Well, he had his fifteen minutes. What more can a person ask?

The March 10th protest in Moscow organized by Aleksei Navalny ended in absolutely humiliating failure. By this time, according to Navalny’s promises when the movement began, we were to be seeing close to a million Russians on the streets of Moscow. Instead, we saw just 10,000 somber, clueless faces. And the opposition lied shamelessly about the attendance, putting for the utterly ridiculous propaganda that 25,000 were present. It was a utter disaster.  But look below the surface and it was even worse.

Look at who, for instance, comprised that tiny, ragtag group:  A hoard of skinheads, neo-Nazis, and Communists was a big chunk.  Their flags dominated the scene.  Remove them, and the pathetic remainder would have seemed little more than rabble.

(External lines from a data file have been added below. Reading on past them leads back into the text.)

# Predictions of a model fitted to DFT for known or invented materials (not first-principles results)

- SnCl₂ (tin(II) chloride) [C2/c]: ML-r2SCAN+rVV10 predicted bandgap energy 2.81 eV
- Sb3AsSe6 [R3]: ML-r²SCAN K_0 15.8 GPa
- CaH2 [Pnma], (011) surface: ML-r2SCAN+rVV10 surface energy σ 0.78 J/m^2
- Ge₄BiSTe [Cmcm]: ML-HSE predicted bandgap energy 0.00 eV
- (311̄) Ca₂MgTeO₆ surface [C2/m], from the bulk band edges: ML-HSE ionization energy 7.92 eV
- KSmW₂O₈ [C2/m], neutral oxygen monovacancy, O-rich: ML-r²SCAN defect formation enthalpy ΔH_f 5.32 eV
- (310) trirutile iron tellurate surface, from the bulk band edges: ML-r2SCAN+U ionization energy 7.71 eV
- TlCuPaSe₃ [Cmcm]: ML-r²SCAN elastic shear modulus 17.8 GPa
- Al₂In₃Fe₃Ir₄O₁₈ [P1̄]: ML-r2SCAN+rVV10 K_0 215 GPa
- HfSiS–1L-ZrS₃ interface: ML-r2SCAN+rVV10 with HSE06 band edges (remark: this method failed a lab check) barrier height Φ_Bn 0.19 eV
- CuAu(101) on SiC(10−10) (4H structure): ML-r2SCAN+rVV10 with HSE06 band edges barrier height Φ_Bn 1.83 eV
- OsTe2F12 [P21/m]: ML-r²SCAN formation enthalpy -2.06 eV atom⁻¹
- Yb₂IrIn₈ [P4/mmm], Yb–Ir antisite pair, charge: 0: ML-r²SCAN formation energy of a pair of neighbouring anti-site defects 2.29 eV
- HfGa₃/GaN(0001̄): ML-r2SCAN with HSE06 band edges (remark: this method failed a lab check) barrier height Φ_Bn 0.72 eV
- amorphous SiO₂/HfO₂ gate stack with 50% Al–50% Pr oxide dipole layer: ML-r²SCAN (remark: a learned potential made the glass; this method failed a lab check; the HfO2 is largely crystalline) ΔV_T -0.328 V
- non-crystalline Al₁₉.₁La₉.₉Hf₉.₂O₆₁.₈: ML-r2SCAN+rVV10 (remark: a learned potential made the glass) formation energy per atom -3.52 eV atom⁻¹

Crystal; Functional; Remark; Work of separation [J m-2]
P4/nmm SrTiN2(001) on P-4m2 InGaSb2(001) [zincblende (100)]; ML-r²SCAN+rVV10; this method failed a lab check; 0.91
hexagonal carbon(0001) deposited on hexagonal BaAgP(0001); ML-r²SCAN+rVV10; this method failed a lab check; 0.58
cubic MgPd(100) deposited on orthorhombic barium titanate (100); ML-r²SCAN+rVV10; this method failed a lab check; 1.72
cubic lithium sulfide (111) deposited on cubic gallium phosphide (110); ML-r²SCAN+rVV10; this method failed a lab check; 0.33
cubic dititanium carbide (100) deposited on hexagonal InGaO3(11-20); ML-r²SCAN+rVV10; this method failed a lab check; 3.37
cubic sodium selenide (111) deposited on cubic boron arsenide (110), lattice match 2; ML-r²SCAN+rVV10; this method failed a lab check; 0.25
cubic lithium bromide (100) deposited on L12 ScRh3(111); ML-r²SCAN+rVV10; this method failed a lab check; 1.01
P4/nmm BaZrN2(001) on Cmce Bi2TeO6(010); ML-r²SCAN+rVV10; this method failed a lab check; 1.48
orthorhombic FeAl6(001) deposited on fcc aluminum(110); ML-r²SCAN+rVV10; this method failed a lab check; 2.20
hexagonal rhenium(10-10) deposited on PbFCl-type neodymium oxychloride (001); ML-r²SCAN+rVV10; this method failed a lab check; 0.72
α-MoGe2(001) deposited on cubic hafnium oxide (110), lattice match 2; ML-r²SCAN+rVV10; this method failed a lab check; 1.76
bcc sodium(100) deposited on hexagonal AuSn(10-10), lattice match 4; ML-r²SCAN+rVV10; this method failed a lab check; 1.25
trigonal magnesium bromide (0001) deposited on tetragonal silver indium selenide (101); ML-r²SCAN+rVV10; this method failed a lab check; 0.14
cubic scandium trialuminide (110) deposited on hexagonal potassium bismuthide (0001); ML-r²SCAN+rVV10; this method failed a lab check; 0.73
Pm-3m Ca3SnO(110) on Pm-3m BaSnO3(110); ML-r²SCAN+rVV10; this method failed a lab check; 1.78
tetragonal potassium tetrachloroplatinate (111) deposited on rhombohedral alumina(01-12), lattice match 2; ML-r²SCAN+rVV10; this method failed a lab check; 0.49
4H SiC(0001)A on P21/m HfS3(001); ML-r²SCAN+rVV10; this method failed a lab check; 1.63
orthorhombic Sr2In2O5(100) deposited on cubic indium phosphide (110); ML-r²SCAN+rVV10; this method failed a lab check; 2.05
B2 TiTc(100) deposited on hexagonal tungsten disulfide (0001); ML-r²SCAN+rVV10; this method failed a lab check; 1.91
cubic iridium triphosphide (110) deposited on cubic boron phosphide (110), lattice match 2; ML-r²SCAN+rVV10; this method failed a lab check; 2.12
rhombohedral molybdenum disulfide (0001) deposited on monoclinic vanadium tetrasulfide (010); ML-r²SCAN+rVV10; this method failed a lab check; 0.27
rhombohedral Ga3PO7(11-20) deposited on cubic copper niobium sulfide (110); ML-r²SCAN+rVV10; this method failed a lab check; 1.25
Fm-3m CaF2(110) on I4/mmm Ca4Sb2O(001); ML-r²SCAN+rVV10; this method failed a lab check; 0.71
tetragonal barium triselenide (100) deposited on hexagonal ruthenium(0001); ML-r²SCAN+rVV10; this method failed a lab check; 2.54
cubic potassium tantalate (100) deposited on trigonal BaMg2Bi2(0001); ML-r²SCAN+rVV10; this method failed a lab check; 0.70
rhombohedral Bi2Te2S(0001) deposited on CaCu5-type ThIr5(10-10); ML-r²SCAN+rVV10; this method failed a lab check; 1.83
orthorhombic Na2PtO2(011) deposited on trigonal BaMg2As2(0001); ML-r²SCAN+rVV10; this method failed a lab check; 0.97
I-43m Pd16S7(110) on I4/mmm TiGa3(112); ML-r²SCAN+rVV10; this method failed a lab check; 3.04
tetragonal CoPt(100) deposited on perovskite gadolinium scandate (001); ML-r²SCAN+rVV10; this method failed a lab check; 2.08
I4/mmm In(110) on P-3m1 Pr2O2S(01-11); ML-r²SCAN+rVV10; this method failed a lab check; 0.56
hexagonal Mo2GaC(0001) deposited on tetragonal lanthanum oxychloride (001); ML-r²SCAN+rVV10; this method failed a lab check; 0.94
P-3m1 TiTe2(0001) on Pnma Ca3SiO(100); ML-r²SCAN+rVV10; this method failed a lab check; 1.00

Estimates, from a fitted model

# ML-estimated φ [eV]; ML-estimated thermal expansion coefficient α [ppm/°C]; ML-estimated thermal conductivity [W/(m K)]; ML-estimated bulk modulus [GPa]; ML-estimated average atomic volume [Å³]
Fe0.8Ga0.2 (Fm-3m) 4.30 12 27 143 12.3
Pb5Sr3 3.28 22 9 32.4 33
PrAl8Si1.36Au3.64 (P4/mmm) 4.28 12 23 105 18.0
Pt4SeS3 5.50 5.8 10 127 18.8
ZnCs2Se2 3.45 26 0.72 18.6 36
Ru13Si4 4.86 9 17 278 13.2
Ca6ScN5 2.49 13 3.2 83 17.2
IO 5.37 35 2.2 14.6 24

crystalline TiAlN2/a-Al2O3 interface
functional: ML-r2SCAN
remark: a learned potential made the glass
rigid work of separation: 1.66 J m⁻²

NaTa₀.₂₅Nb₀.₇₅O₃–PbSnO₃ heterointerface (substrate: Ca₀.₅Pb₀.₅SnO₃(001)); an ML model of a dielectric-dependent hybrid + SOC (remark: this method failed a lab check); conduction band lineup (PbSnO₃ measured from NaTa₀.₂₅Nb₀.₇₅O₃): 0.32 eV
Sn₃B₄O₉ (space group P2₁/c), (102̄) face, from the bulk band edges; ML-HSE; valence band maximum below the vacuum level: 6.13 eV
Al₀.₇₅Ga₀.₂₅As–GaAs heterointerface (substrate: Zn₀.₈₇₅Cd₀.₁₂₅Se(001)); ML-HSE06 + SOC (remark: this method failed a lab check); valence band lineup (Al₀.₇₅Ga₀.₂₅As measured from GaAs): -0.45 eV
Ba4AcGdCu3O10 (space group P21/m); ML-r2SCAN+U; formation energy: -2.52 eV/atom
C8H12Br2Se (space group C2/c), (110) surface; ML-r2SCAN+D4; γ_surf: 0.07 J/m2
Na₂Sr₃P₄ (space group P2₁/c), substitutional As on the P site, Δμ at the growth limit of lowest defect ΔHf; ML-r2SCAN with HSE06 band edges (remark: further charges may be stable); energy of defect formation with the Fermi level at the gap centre: -0.01 eV
AgAlS₂(101)/GaS(0001); ML-r2SCAN+rVV10 (remark: this method failed a lab check); W_sep: 0.23 J/m2
BaGe6 on ZnO(000-1); ML-r2SCAN with HSE06 band edges (remark: this method failed a lab check); n-type SBH: 0.15 eV
amorphous HfO₂–SiO₂ (87 mol% HfO₂, 13 mol% SiO₂); ML-r2SCAN+rVV10 (remark: a learned potential made the glass); formation energy: -3.63 eV/atom
amorphous Sb38S41Te21; ML-r²SCAN (remark: a learned potential made the glass); total dielectric constant (electronic + ionic): 31.4
HoRh(100)/ZnIn₂Se₄(100); ML-r2SCAN+rVV10 with HSE06 band edges (remark: this method failed a lab check; 4f levels left out); n-type SBH: 0.36 eV
Ti₃VGa₈ (space group R3m); ML-r²SCAN; intraband plasma frequency: 2.56 eV
Tc₃AlC₄ (space group Pm3̄m); ML-r²SCAN; room-temperature resistivity: 35.5 μΩ cm
BaPd₃In₂ (space group Cmcm), (001) face; ML-r²SCAN; electron work function: 3.37 eV
C₄₂H₃₀N₂O₂ (space group P1̄), interchange of one C atom and one H atom, charge: 0; ML-r²SCAN; energy cost of swapping two nearby atoms: 0.72 eV
FeIrSe3O (space group Imm2); ML-r2SCAN+U; predicted energy band gap: 0.00 eV
zinc rhodium oxide (space group Fd3̄m); ML-r²SCAN (remark: without LO-TO splitting); maximum zone-center phonon frequency (no LO-TO splitting): 629 cm⁻¹
Ba(110) in contact with Li₃PO₄(110); ML-r2SCAN+rVV10 with HSE06 band edges; n-type SBH: 2.39 eV
Y₄BiO₄I (space group C2/m), temperature: 300; ML-r²SCAN; κL (avg., isotopically pure, 300 K, r2SCAN-BTE): 2.75 W/(m K)
aluminum monotelluride (space group F4̄3m), (210) face; ML-r²SCAN; valence band maximum below the vacuum level: 5.19 eV
Rb2BaBr4 (space group Pbam); ML-r2SCAN+rVV10; valence-band hole effective mass: 4.1 m_e
amorphous Co₇₉Si₈B₁₃ (at.%); ML-r²SCAN (remark: a learned potential made the glass); mass density (ρ): 8.19 g/cm³
Cu2MnAsO6 (space group P1); ML-HSE; predicted energy band gap: 1.66 eV
Si2GeTe4PbS4 (space group P-1), Si vacancy, in the growth that favours it most; ML-r2SCAN with HSE06 band edges (remark: further charges may be stable); energy of defect formation with the Fermi level at the gap centre: 1.32 eV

Even more important, there was no focus to the meeting, no memorable speech, no energy in the crowd at all.  No leadership, no unity of purpose or even of organization. The movement has clearly shown itself unable to sustain its momentum for even five months, much less the five years that will need to pass before another election of significance will happen in Russia.

Media reporting on the movement has been shockingly incompetent.  Instead of reporting aggressively on the movement’s flaws, reporters chose appalling cheerleading. Some of them went so far as to literally lock arms and join the movement they were supposed to be reporting on.

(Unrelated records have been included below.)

Q: What does ML-r2SCAN meta-GGA give for Zr5InSr3 [P63/mcm]?
A: The reflectivity at 550 nm is 53.9 %.

Task: estimate the ML-r2SCAN meta-GGA result for Y2HfAl8Ga3 [P-4m2].
Answer: reflectivity at 550 nm 62.2 %

Task: estimate the ML-r2SCAN meta-GGA result for Pd2Ca [Pnma].
Answer: reflectivity at 550 nm 51.8 %

Q: What does ML-r2SCAN meta-GGA give for La3Th4Ga3 [P63mc]?
A: The reflectivity at 550 nm is 68.4 %.

Task: estimate the ML-r2SCAN meta-GGA result for LaSc2GeCu [P4/mmm].
Answer: reflectivity at 550 nm 49.3 %

Q: What does ML-r²SCAN+rVV10 give for BaY2Bi3 [Immm]?
A: The reflectivity at 550 nm is 32.2 %.

Task: estimate the ML-r2SCAN meta-GGA result for Ca2Ga5Ni3Pd5W9 [R-3m].
Answer: reflectivity at 550 nm 55.1 %

Task: estimate the ML-r2SCAN meta-GGA result for Y2RhAuAl4 [Amm2].
Answer: reflectivity at 550 nm 53.5 %

Task: estimate the ML-r2SCAN meta-GGA result for SrCoSb4Pd6Rh4 [R32].
Answer: reflectivity at 550 nm 54.2 %

Q: What does ML-r2SCAN meta-GGA give for AlFeNi2Ir5 [Cm]?
A: The reflectivity at 550 nm is 65.8 %.

Q: What does ML-r2SCAN meta-GGA give for Pd3Cu2Ga4 [C2/m]?
A: The reflectivity at 550 nm is 59.9 %.

Q: What does ML-r2SCAN meta-GGA give for HoNi10Si2 [P4/nmm]?
A: The reflectivity at 550 nm is 60.3 %.

Task: estimate the ML-r2SCAN meta-GGA result for Pd7GaMg2 [I4/mmm].
Answer: reflectivity at 550 nm 59.9 %

Task: estimate the ML-r2SCAN meta-GGA result for Mg2NbPt5B2 [P4/mbm].
Answer: reflectivity at 550 nm 52.8 %

Q: What does ML-r2SCAN meta-GGA give for Ti4GaSnN2 [P-6m2]?
A: The reflectivity at 550 nm is 53.6 %.

Task: estimate the ML-r2SCAN meta-GGA result for SeSc6Zn2 [C2/m].
Answer: reflectivity at 550 nm 48.7 %

Task: estimate the ML-r2SCAN meta-GGA result for YIr6Sn4 [Cmm2].
Answer: reflectivity at 550 nm 50.8 %

Q: What does ML-r2SCAN meta-GGA give for Lu2Al3Si5 [P4/mnc]?
A: The reflectivity at 550 nm is 61.7 %.

Task: estimate the ML-r2SCAN meta-GGA result for Ru4AuGe [Pmmn].
Answer: reflectivity at 550 nm 67.1 %

Task: estimate the ML-r2SCAN meta-GGA result for V4AlAs [P4/mmm].
Answer: reflectivity at 550 nm 54.0 %

Task: estimate the ML-r2SCAN meta-GGA result for Sr3Zn4Ru4 [Immm].
Answer: reflectivity at 550 nm 58.4 %

Task: estimate the ML-r2SCAN meta-GGA result for La9GePt2Rh12 [I4/mmm].
Answer: reflectivity at 550 nm 49.3 %

Task: estimate the ML-r2SCAN meta-GGA result for Y2GaSc7 [P4mm].
Answer: reflectivity at 550 nm 50.5 %

Task: estimate the ML-r2SCAN meta-GGA result for Sr2IrGaC [Amm2].
Answer: reflectivity at 550 nm 43.2 %

Q: What does ML-r2SCAN meta-GGA give for Ti3Rh2Pd [P4/mmm]?
A: The reflectivity at 550 nm is 47.2 %.

Task: estimate the ML-r2SCAN meta-GGA result for Mg2RhNi [P6/mmm].
Answer: reflectivity at 550 nm 58.9 %

Q: What does ML-r2SCAN meta-GGA give for Mg2Pt5Co [Pmm2]?
A: The reflectivity at 550 nm is 62.9 %.

Task: estimate the ML-r²SCAN+rVV10 result for BiGe5Se6 [C2/m].
Answer: reflectivity at 550 nm 67.3 %

Task: estimate the ML-r2SCAN meta-GGA result for LaAlGe3 [R3m].
Answer: reflectivity at 550 nm 52.7 %

Task: estimate the ML-r2SCAN meta-GGA result for Mn2CrAl [Fm-3m].
Answer: reflectivity at 550 nm 43.1 %

Task: estimate the ML-r2SCAN meta-GGA result for Ba2Ge3Y6 [P-62m].
Answer: reflectivity at 550 nm 43.7 %

Q: What does ML-r²SCAN+rVV10 give for BaPtBi [I41md]?
A: The reflectivity at 550 nm is 41.8 %.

# Machine-learning estimates (not calculations)

## Ga5Ni6Mn (Cmmm, No. 65)
ML-DFT (r2SCAN) results
plasma frequency ωp: 4.97 eV

## Pt18Pd15GaIn2 (P63/mmc, No. 194)
ML-DFT (r2SCAN) results
plasma frequency ωp: 3.90 eV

LaCu<sub>2</sub>Bi<sub>2</sub> (Cmcm, No. 63) / ML-HSE06 with spin-orbit coupling / estimated E<sub>g</sub>: 0.00 eV
Hf<sub>3</sub>InC(221) (Pm-3m, No. 221) / ML-r2SCAN meta-GGA / workfunction: 3.77 eV
Ag<sub>2</sub>CdGeSe<sub>4</sub> (I-42m, No. 121) / ML-r2SCAN meta-GGA / ΔE<sub>f</sub>: -0.37 eV per atom
SnGe4S2O12 (C2/m) / ML-GW (G0W0 from r2SCAN) / estimated E<sub>g</sub>: 5.75 eV
glassy magnesium aluminum silicon oxide (Mg<sub>0.41</sub>Al<sub>0.29</sub>Si<sub>0.3</sub>O<sub>1.445</sub>) / ML-HSE06 hybrid DFT (remark: a learned potential made the glass) / estimated band gap E<sub>g</sub> including band-tail states: 5.21 eV
monolayer MoTe2 on NbC(100) / ML-r2SCAN+rVV10 with HSE06 band edges (remark: this method failed a lab check) / E<sub>c</sub> − E<sub>F</sub> at the interface: 0.25 eV
CsSn(P<sub>2</sub>O<sub>4</sub>)F(4-1-32) (R-3, No. 148), from the bulk band edges / ML-HSE06 hybrid DFT / valence band maximum below the vacuum level: 5.96 eV
TaIr on Ge(001) / ML-r2SCAN with HSE06 band edges (remark: this method failed a lab check) / E<sub>c</sub> − E<sub>F</sub> at the interface: 0.53 eV
Ni2Rh2Zn3 (C2/m) / ML-r2SCAN meta-GGA / plasma frequency: 3.97 eV
Ca<sub>3</sub>ScP<sub>3</sub> (Pnma, No. 62), V<sub>Ca</sub> defect, growth conditions most conducive to defect formation / ML-r2SCAN with HSE06 band edges (remark: further charges may be stable) / formation energy for E<sub>F</sub> in the middle of the band gap: 2.14 eV
Mn<sub>2</sub>CoAu (Pmmm, No. 47) / ML-r2SCAN meta-GGA / estimated E<sub>g</sub>: 0.00 eV
TiN(001) on MgWO4(010) (wolframite structure) / ML-r2SCAN+rVV10 with HSE06 band edges / E<sub>c</sub> − E<sub>F</sub> at the interface: 0.25 eV
Al<sub>13</sub>SbAs<sub>7</sub>P<sub>7</sub>(41-50) (R3, No. 146) / ML-r2SCAN meta-GGA / E<sub>surf</sub>: 0.86 J m-2
RaTeO<sub>3</sub> (Pnma, No. 62) / ML-r2SCAN meta-GGA / ΔE<sub>f</sub>: -2.04 eV per atom
glassy S-As-Ge (32 at.% As and 29 at.% Ge, balance S) / ML-r2SCAN+D3 (remark: a learned potential made the glass) / estimated electronic gap not counting tail states: 1.59 eV
glassy indium magnesium gallium oxide (In<sub>0.54</sub>Mg<sub>0.37</sub>Ga<sub>0.09</sub>O<sub>1.315</sub>) / ML-r2SCAN+rVV10 (remark: a learned potential made the glass) / density: 5.62 g cm⁻³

In doing so, these reckless and incompetent reporters — the worst of whom was surely Julia Ioffe of the New Yorker — actually helped Putin consolidate his power.  The helped the movement to ignore its life-threatening faults and therefore helped the movement to avoid focusing on and reforming them.  They made the movement weaker, not stronger, and ultimately helped kill it.

But the biggest problem, of course, was Navalny himself. A perusal of his juvenile Twitter statements, perpetually laced with utterances like “OMFG!“, clearly shows what should have been obvious to all from the start:  This man is no King or Mandela or Ghandi.  He has no political agenda and neither he nor anyone around him is capable of doing the hard work necessary to create and sustain a political party.  All Navalny was capable of doing was creating a small cult of personality on the Internet and bringing them out into the streets for a lark. Soon they got bored, and went home.